§ **EXERCISE AIM**: Within the records below, filter for lines carrying the word "direct" and copy them.

··· RECORDS PROVIDED

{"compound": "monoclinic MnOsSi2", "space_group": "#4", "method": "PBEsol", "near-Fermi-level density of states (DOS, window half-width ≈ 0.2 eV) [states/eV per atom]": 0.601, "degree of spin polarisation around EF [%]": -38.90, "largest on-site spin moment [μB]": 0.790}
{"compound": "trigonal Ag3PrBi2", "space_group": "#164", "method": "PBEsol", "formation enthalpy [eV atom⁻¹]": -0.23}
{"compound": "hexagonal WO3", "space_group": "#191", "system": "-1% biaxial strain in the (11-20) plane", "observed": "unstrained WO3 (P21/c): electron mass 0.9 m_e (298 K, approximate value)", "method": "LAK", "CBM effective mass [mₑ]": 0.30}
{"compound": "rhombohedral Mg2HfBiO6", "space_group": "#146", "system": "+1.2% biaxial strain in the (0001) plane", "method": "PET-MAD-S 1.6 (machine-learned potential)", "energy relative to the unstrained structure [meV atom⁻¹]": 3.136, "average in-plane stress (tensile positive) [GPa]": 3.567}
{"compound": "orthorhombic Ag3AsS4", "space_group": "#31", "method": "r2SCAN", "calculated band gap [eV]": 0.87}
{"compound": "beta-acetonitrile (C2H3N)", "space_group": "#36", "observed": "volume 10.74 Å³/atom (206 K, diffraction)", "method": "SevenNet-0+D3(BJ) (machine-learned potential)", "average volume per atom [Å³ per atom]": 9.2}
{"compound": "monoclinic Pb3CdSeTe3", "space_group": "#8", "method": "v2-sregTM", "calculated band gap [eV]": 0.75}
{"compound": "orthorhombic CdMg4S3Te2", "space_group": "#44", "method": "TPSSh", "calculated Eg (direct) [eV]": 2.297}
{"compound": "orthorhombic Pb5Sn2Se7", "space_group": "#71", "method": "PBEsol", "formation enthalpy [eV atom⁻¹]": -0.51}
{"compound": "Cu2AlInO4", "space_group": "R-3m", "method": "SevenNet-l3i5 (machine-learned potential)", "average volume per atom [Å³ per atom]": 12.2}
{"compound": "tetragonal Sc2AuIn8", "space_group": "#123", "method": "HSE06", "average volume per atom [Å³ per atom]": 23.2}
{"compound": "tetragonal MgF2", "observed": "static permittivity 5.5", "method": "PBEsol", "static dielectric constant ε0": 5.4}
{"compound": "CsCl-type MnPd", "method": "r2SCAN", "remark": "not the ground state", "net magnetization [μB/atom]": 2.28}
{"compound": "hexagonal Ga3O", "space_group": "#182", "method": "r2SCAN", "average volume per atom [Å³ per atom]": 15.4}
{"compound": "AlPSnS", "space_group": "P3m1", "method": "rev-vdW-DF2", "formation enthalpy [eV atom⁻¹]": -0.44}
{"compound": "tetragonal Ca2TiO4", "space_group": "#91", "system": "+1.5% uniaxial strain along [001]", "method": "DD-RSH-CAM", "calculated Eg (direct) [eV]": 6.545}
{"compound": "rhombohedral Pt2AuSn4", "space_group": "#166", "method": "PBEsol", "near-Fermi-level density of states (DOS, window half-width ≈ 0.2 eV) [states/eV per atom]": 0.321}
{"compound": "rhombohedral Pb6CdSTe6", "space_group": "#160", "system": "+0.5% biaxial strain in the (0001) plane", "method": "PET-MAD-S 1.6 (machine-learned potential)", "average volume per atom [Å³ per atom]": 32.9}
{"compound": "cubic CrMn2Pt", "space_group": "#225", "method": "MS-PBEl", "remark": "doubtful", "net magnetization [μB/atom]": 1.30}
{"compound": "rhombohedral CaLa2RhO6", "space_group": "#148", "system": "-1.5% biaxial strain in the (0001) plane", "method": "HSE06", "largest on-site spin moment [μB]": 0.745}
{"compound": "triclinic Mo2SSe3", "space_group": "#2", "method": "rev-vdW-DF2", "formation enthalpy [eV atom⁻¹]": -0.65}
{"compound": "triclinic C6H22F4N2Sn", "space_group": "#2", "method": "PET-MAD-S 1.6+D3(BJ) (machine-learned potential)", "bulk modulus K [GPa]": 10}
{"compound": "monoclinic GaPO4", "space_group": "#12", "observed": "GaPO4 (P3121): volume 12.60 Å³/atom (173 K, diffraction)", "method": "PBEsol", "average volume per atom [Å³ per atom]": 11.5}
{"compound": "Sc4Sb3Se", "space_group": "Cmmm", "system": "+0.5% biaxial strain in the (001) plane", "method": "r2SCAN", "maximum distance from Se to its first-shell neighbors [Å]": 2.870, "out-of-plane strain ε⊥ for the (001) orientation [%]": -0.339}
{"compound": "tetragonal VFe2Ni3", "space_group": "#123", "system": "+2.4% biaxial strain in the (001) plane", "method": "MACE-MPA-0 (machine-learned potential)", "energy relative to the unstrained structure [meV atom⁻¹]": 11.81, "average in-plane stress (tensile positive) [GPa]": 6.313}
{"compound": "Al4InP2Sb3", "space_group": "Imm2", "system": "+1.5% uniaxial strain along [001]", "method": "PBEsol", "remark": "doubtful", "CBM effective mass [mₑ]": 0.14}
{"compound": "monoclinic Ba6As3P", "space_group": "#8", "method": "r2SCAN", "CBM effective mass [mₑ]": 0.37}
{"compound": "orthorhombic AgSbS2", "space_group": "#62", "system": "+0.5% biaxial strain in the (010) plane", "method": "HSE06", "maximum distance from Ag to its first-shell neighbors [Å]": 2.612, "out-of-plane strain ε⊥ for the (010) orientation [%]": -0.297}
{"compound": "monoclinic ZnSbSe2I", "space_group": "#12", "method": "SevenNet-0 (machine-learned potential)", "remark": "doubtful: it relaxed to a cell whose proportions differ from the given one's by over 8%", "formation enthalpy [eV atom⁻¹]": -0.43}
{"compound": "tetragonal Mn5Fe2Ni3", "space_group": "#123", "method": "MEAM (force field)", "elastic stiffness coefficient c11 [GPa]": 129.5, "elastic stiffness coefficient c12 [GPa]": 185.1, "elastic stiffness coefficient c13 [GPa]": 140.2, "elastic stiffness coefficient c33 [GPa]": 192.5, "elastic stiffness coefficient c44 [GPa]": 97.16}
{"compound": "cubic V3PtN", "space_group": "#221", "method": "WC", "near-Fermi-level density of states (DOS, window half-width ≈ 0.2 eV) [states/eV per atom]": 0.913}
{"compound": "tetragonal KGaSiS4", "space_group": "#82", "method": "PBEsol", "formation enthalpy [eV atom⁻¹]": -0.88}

······

§ **ANSWER SPACE**:
{"compound": "orthorhombic CdMg4S3Te2", "space_group": "#44", "method": "TPSSh", "calculated Eg (direct) [eV]": 2.297}
{"compound": "tetragonal Ca2TiO4", "space_group": "#91", "system": "+1.5% uniaxial strain along [001]", "method": "DD-RSH-CAM", "calculated Eg (direct) [eV]": 6.545}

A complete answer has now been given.